■ Goal of the exercise ■
Quote, with no changes, the lines that run from the top of the material to the line with "CePt2; Fd-3m; MS2;", both included.
- - -
Computed values

compound; space group; theory; remark; ΔEf [eV atom⁻¹]; experiment
rock-salt titanium nitride; -; optB86b-vdW; -; -1.95; formation enthalpy -334.4 kJ/mol (298 K)
cubic mercuric fluoride; -; revPBE; -; -1.22; formation enthalpy -422.6 kJ/mol (cubic, 298 K)
SmPd2Al3; P6/mmm; optB86b-vdW; -; -0.85; -
HoAu3; Pmmn; r2SCAN0; -; -0.77; -
SrMgF4 (strontium magnesium fluoride); P2_1; revTPSS; -; -3.69; -
K3SmGa3B12S12I; P6322; revTPSS; -; -0.83; -
monoclinic tungsten trioxide; P2_1/c; rev-vdW-DF2; -; -2.27; formation enthalpy -842.9 kJ/mol
NaFeO2 (sodium ferrite); Pna2_1; BEEF-vdW, with its ensemble's spread; -; -1.59; formation enthalpy -698.3 kJ/mol (orthorhombic, 298 K)
CaSnSiO5; C2/c; vdW-DF3-opt2; -; -2.69; -
TiS3; P21/m; BLYP; it relaxed far from the starting structure; -0.96; -
cesium tin(IV) iodide double perovskite; -; BEEF-vdW; -; -0.97; -
MnP-type IrSi; Pnma; PBE; -; -0.68; formation enthalpy -128.8 kJ/mol (powder, high-temperature direct synthesis calorimetry)
YNi2B2C; I4/mmm; r2SCAN+rVV10; -; -0.57; -
montebrasite (LiAl(PO4)(OH)); -; PBEsol; -; -2.43; -
CePt2; Fd-3m; MS2; -; -1.05; -
IrSe2 (iridium diselenide); Pnma; PBEsol; -; -0.36; -
BeAlSiO4(OH); P2_1/c; RPBE; -; -2.38; formation enthalpy -2533 kJ/mol (euclase, 298 K)
C15 NbCo2; -; LDA; -; -0.24; formation enthalpy -13.7 kcal/mol (298 K)
3R-copper indium oxide; -; PBEsol; -; -1.16; -
In6S7 (hexaindium heptasulfide); P2_1/m; r2SCAN; -; -0.71; -
cubic CoSe2; Pa-3; PBE; -; -0.28; formation enthalpy -105.5 kJ/mol (298.15 K, selected mean of calorimetric and electrochemical cell values)
NaBO2 (sodium metaborate); R-3c; PBE; -; -2.26; formation enthalpy -975.7 kJ/mol, or -2.528 eV/atom (298 K)
ZnMoO4; P-1; RPBE; it relaxed far from the starting structure; -1.74; formation enthalpy -1139.7 kJ/mol
Bi2Ge3O9; P6_3/m; BEEF-vdW; -; -1.52; -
- - -
■ Answer below ■
Computed values

compound; space group; theory; remark; ΔEf [eV atom⁻¹]; experiment
rock-salt titanium nitride; -; optB86b-vdW; -; -1.95; formation enthalpy -334.4 kJ/mol (298 K)
cubic mercuric fluoride; -; revPBE; -; -1.22; formation enthalpy -422.6 kJ/mol (cubic, 298 K)
SmPd2Al3; P6/mmm; optB86b-vdW; -; -0.85; -
HoAu3; Pmmn; r2SCAN0; -; -0.77; -
SrMgF4 (strontium magnesium fluoride); P2_1; revTPSS; -; -3.69; -
K3SmGa3B12S12I; P6322; revTPSS; -; -0.83; -
monoclinic tungsten trioxide; P2_1/c; rev-vdW-DF2; -; -2.27; formation enthalpy -842.9 kJ/mol
NaFeO2 (sodium ferrite); Pna2_1; BEEF-vdW, with its ensemble's spread; -; -1.59; formation enthalpy -698.3 kJ/mol (orthorhombic, 298 K)
CaSnSiO5; C2/c; vdW-DF3-opt2; -; -2.69; -
TiS3; P21/m; BLYP; it relaxed far from the starting structure; -0.96; -
cesium tin(IV) iodide double perovskite; -; BEEF-vdW; -; -0.97; -
MnP-type IrSi; Pnma; PBE; -; -0.68; formation enthalpy -128.8 kJ/mol (powder, high-temperature direct synthesis calorimetry)
YNi2B2C; I4/mmm; r2SCAN+rVV10; -; -0.57; -
montebrasite (LiAl(PO4)(OH)); -; PBEsol; -; -2.43; -
CePt2; Fd-3m; MS2; -; -1.05; -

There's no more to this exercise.